* [WHAT IS BEING ASKED] According to the passage on exhaust studs, what kind of lubricant does the writer plan to use?

* [PASSAGE SHOWN]
· · ·

Greatly appreciated. I learnt something about thread tolerance grades today. Don't think I'll get a choice there.
And yes I have done a little wind sucking at prices. Especially the titanium.
I've narrowed my choices down to two.

http://www.ebay.co.uk/itm/162762829512
These titanium ones I like. The nut is identical to look at as the OEM ones. Fricken pricey but I figured I'll only do it once. Also the bikes a keeper.

8x Stainless Steel Exhaust Stud M8x1.25 Reduces To M7x1.00 With 8x M7x1.00mm Stainless Steel Nuts
I probably would've gone for these, 1/3 price but I don't like the nut.

Both sets go from M8 to M7. Pitch also changes from 1.25 to 1.00.
I plan on using a copper based high temp anti seize lubricant.
I'll check the torque values and see if they are for dry threads.
Fingers crossed my OEM studs come out easy. 17yrs old but look clean and no rust. I will soak in PB and have a gas torch handy.
Now you must tell me how you fixed that CB750 head. Sickening...I felt ill just reading that. We often learn a lot from mistakes.
The Service Manual torque values are for dry threads, assumed to be new or as new re cleanliness and thread condition.

My guess is that with some PB or similar, the original studs will be not bad to get out - just be sure that the studs are well cleaned and dried at your grab point. (unless you plan to double nut and jam and then use the nuts for a grab by a wrench - unless you are so lucky as to have the two nuts end up perfectly aligned with each other)

I don't screw up often, but when I do, it's a real doozie!
I managed to get around the CB750 head problem with a "get away with it" that wasn't truly a proper fix.
I managed to get the Helicoils out.
The drillings for the original Helicoil inserts were deep enough to allow for deeper threading, adequate for a deep sited replacement Helicoil insert.
I backed off on the torque, and used thread locking compound.
I can only imagine what I might find the next time I take it apart for an inspection.......

· · ·

* [SUPPLIED INFORMATION]

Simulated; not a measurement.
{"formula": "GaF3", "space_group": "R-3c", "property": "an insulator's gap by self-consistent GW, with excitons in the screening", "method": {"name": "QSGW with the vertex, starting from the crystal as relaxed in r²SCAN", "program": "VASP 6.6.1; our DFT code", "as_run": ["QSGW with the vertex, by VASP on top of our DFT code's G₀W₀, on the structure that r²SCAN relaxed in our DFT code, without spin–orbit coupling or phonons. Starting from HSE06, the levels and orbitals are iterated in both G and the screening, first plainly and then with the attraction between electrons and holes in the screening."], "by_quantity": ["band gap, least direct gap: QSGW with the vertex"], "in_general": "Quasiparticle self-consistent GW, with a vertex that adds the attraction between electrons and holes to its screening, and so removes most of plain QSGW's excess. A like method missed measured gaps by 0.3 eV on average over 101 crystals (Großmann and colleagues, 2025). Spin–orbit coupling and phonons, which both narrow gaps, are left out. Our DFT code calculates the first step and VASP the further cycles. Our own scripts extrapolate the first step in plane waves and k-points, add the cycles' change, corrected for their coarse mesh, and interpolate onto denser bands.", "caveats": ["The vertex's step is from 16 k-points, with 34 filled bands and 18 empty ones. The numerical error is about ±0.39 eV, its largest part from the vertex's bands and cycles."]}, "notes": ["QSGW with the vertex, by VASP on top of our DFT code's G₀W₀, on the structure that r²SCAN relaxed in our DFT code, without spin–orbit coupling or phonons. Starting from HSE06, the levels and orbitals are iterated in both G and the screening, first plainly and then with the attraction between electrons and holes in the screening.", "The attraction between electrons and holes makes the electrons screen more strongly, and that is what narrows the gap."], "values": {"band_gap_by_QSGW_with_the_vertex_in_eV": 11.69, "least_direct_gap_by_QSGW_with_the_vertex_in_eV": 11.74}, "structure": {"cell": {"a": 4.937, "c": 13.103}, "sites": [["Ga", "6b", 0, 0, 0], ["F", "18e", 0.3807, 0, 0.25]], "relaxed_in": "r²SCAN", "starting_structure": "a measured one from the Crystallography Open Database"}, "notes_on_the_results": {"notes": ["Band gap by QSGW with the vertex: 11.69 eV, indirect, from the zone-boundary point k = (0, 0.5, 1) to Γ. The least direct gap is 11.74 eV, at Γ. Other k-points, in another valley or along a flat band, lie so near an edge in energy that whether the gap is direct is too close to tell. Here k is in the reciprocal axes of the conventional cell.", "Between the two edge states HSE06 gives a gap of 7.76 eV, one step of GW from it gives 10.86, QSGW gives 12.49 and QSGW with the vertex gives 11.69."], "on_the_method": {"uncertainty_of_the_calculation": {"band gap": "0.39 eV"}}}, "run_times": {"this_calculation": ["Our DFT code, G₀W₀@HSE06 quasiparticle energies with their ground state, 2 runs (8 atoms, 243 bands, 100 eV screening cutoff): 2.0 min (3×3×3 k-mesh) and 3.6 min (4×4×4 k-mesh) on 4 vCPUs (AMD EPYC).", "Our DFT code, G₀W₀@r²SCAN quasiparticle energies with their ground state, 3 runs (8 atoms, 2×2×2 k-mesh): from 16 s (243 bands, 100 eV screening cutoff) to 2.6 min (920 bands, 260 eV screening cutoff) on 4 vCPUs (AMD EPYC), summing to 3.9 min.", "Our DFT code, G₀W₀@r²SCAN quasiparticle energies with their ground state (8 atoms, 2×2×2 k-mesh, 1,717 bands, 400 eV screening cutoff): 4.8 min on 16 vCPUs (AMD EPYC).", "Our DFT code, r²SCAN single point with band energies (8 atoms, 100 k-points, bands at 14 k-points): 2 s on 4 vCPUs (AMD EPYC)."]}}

· · ·

* [SOLUTION] A copper based high temp anti seize lubricant.